Secondly, Chora instances support element retrieval by passing a request through the square brackets notation: mychora[myquery] -> mycontent. Under the Incision Protocol, subscipripting operations on chora are called ‘incisions’, and any input to an incision is called an ‘incisor’. There are three kinds of incisor:

  • ‘Trivial’ incisors simply return the chora incised, or alternatively an identical copy of it; they are the equivalent of ‘retrieving’ every point in space, thus simply reconstituting that space under a new name.

  • ‘Broad’ incisors return a view of the chora with added conditions and retrieval methods: in other words, they return a subspace of the incised space with new metrics attached.

  • ‘Strict’ incisors return a single element from a chora, or - put another way - prescribe a vector singling out a particular point within the chora.

The basic Chora class supports three retrieval methods - one for each of the basic incisor types:

  • Retrieval of its complete self by trivial incisor, returning itself.

  • Retrieval of a single element from itself by equality with a strict incisor.

  • Iterative retrieval from itself by the same process across the elements of a broad incisor. The Chora class offers one more standard behaviour as part of the strict incision operation. If a retrieved element is itself a chora, the return value of the incision is instead the incision of that chora by the incisor.

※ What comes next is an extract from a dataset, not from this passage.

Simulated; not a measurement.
{"formula": "AgCrSe2", "space_group": "P-3m1", "property": "Bader charges", "method": {"name": "r²SCAN, with Bader's analysis of the density", "program": "our DFT code", "known_error": "In our tests on over 100 crystals, our DFT code's and VASP's mean charges of an element differed by 0.01 e in the median, and by about 0.3 e at most, in perchlorates, where our DFT code's match a calculation with all the electrons."}, "notes": ["A Bader charge is not an oxidation state: in a salt it's usually smaller, and in an alloy it also counts how the atoms share the space.", "Our own script averages the atoms' charges, and gives any maximum of the density on a bond between two like atoms of a non-metal or metalloid to those atoms.", "The remaining notes are on the crystal's structure and ground state.", "The crystal lies 15 meV per atom above another structure of this formula, a measured one (COD 9012117) in space group R3m.", "r²SCAN can choose the wrong magnetic order, or give one to a crystal that really has none."], "caution": "The crystal's structure or ground state is in some doubt; see the notes after the results.", "structure": {"cell": {"a": 3.749, "c": 6.522}, "sites": [["Ag", "1a", 0, 0, 0], ["Cr", "1b", 0, 0, 0.5], ["Se", "2d", "1/3", "2/3", 0.2879]], "relaxed_in": "r²SCAN", "starting_structure": "a calculated one from the Open Quantum Materials Database"}, "values": {"mean_charges_e": {"Ag": 0.44, "Cr": 1.25, "Se": -0.85}, "mean_basin_volumes_Å3": {"Ag": 19.0, "Cr": 10.7, "Se": 24.8}}, "ground_state": {"method": "r²SCAN", "program": "our DFT code", "energy_above_hull_meV_per_atom": 15, "magnetic_order": "ferromagnetic"}, "notes_on_the_results": {"notes": ["The remaining notes are on the crystal's structure and ground state.", "The gap depends on the magnetic order: on the k-points of the final runs in r²SCAN, an order with opposed spins at +2.5 meV per Cr has a gap about 0.3 eV wider than the given order's.", "Calculated moments can open a gap as narrow as this crystal's in one that is really a metal, as r²SCAN's do in TaSe₂, though a real gap may also be wider."]}, "run_times": {"this_property": ["Our DFT code, r²SCAN single point with Bader charges (4 atoms, 576 k-points, spin-polarised): 27 s on 4 vCPUs (Intel Xeon)."]}}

This special kind of strict incision is called ‘deep incision’, and the incisor carrying it out is a ‘deep incisor’. This additional behaviour was a significant part of the motivation for the Incision Protocol and it has many implications, as shall be seen.

While users are free to subclass Chora according to their purposes, Everest offers many subclasses of its own.

  • The Ordered class adds the sense of ordering of elements, and hence the notion of Python ‘slicing’, implemented here as a kind of broad incision across a given range; for example, myordered[cond1:cond2:cond3] would return the chora of all elements of myordered matching cond3 after and including the first element satisfying cond1 and up to but not including the first element satisfying cond2. A special subclass of Ordered is the Reals class, the set of all real numbers. While Ordered chora can be sliced, they still cannot be iterated nor indexed. These properties are added by subclasses:

    • The Countable class, which imposes countability on its elements, and thus supports iteration over its bounded subspaces, though not over itself. An ordered chora ‘sliced’ with a ‘stride length’ returns a countable chora. A special subclass of Countable is the Integers class, the set of all natural numbers.

    • The Limited class, which allows the assertion of either a ‘highest’ element or a ‘lowest’ element or both. An ordered chora ‘sliced’ with either a start or stop index returns a limited chora. A doubly-limited chora supports explicit and reproducible random sampling by slicing with a random seed. For example, myreal[0:1:'aardvark'] returns an infinite, countable sequence of randomly selected real numbers between zero and one; any two such operations with the same random seed (e.g. the ‘aardvark’ string here) will return the same sequence.

    • The Tractable class, which subclasses both Countable and Limited and therefore supports full Python still count-based indexing - for example, mytractable[2:5] would return a Tractable traversing the three elements from position two to position four inclusive. An ordered chora sliced with a stride length and one or both of a start index and a stop index returns a tractable chora. The addition of both limits and countability permits iteration, making Tractable an implicit subclass of the native Python Iterable base class; however, only tractables with lower limits can be successfully iterated across.

  • The Transform class takes any other chora and applies a given unary function to every element.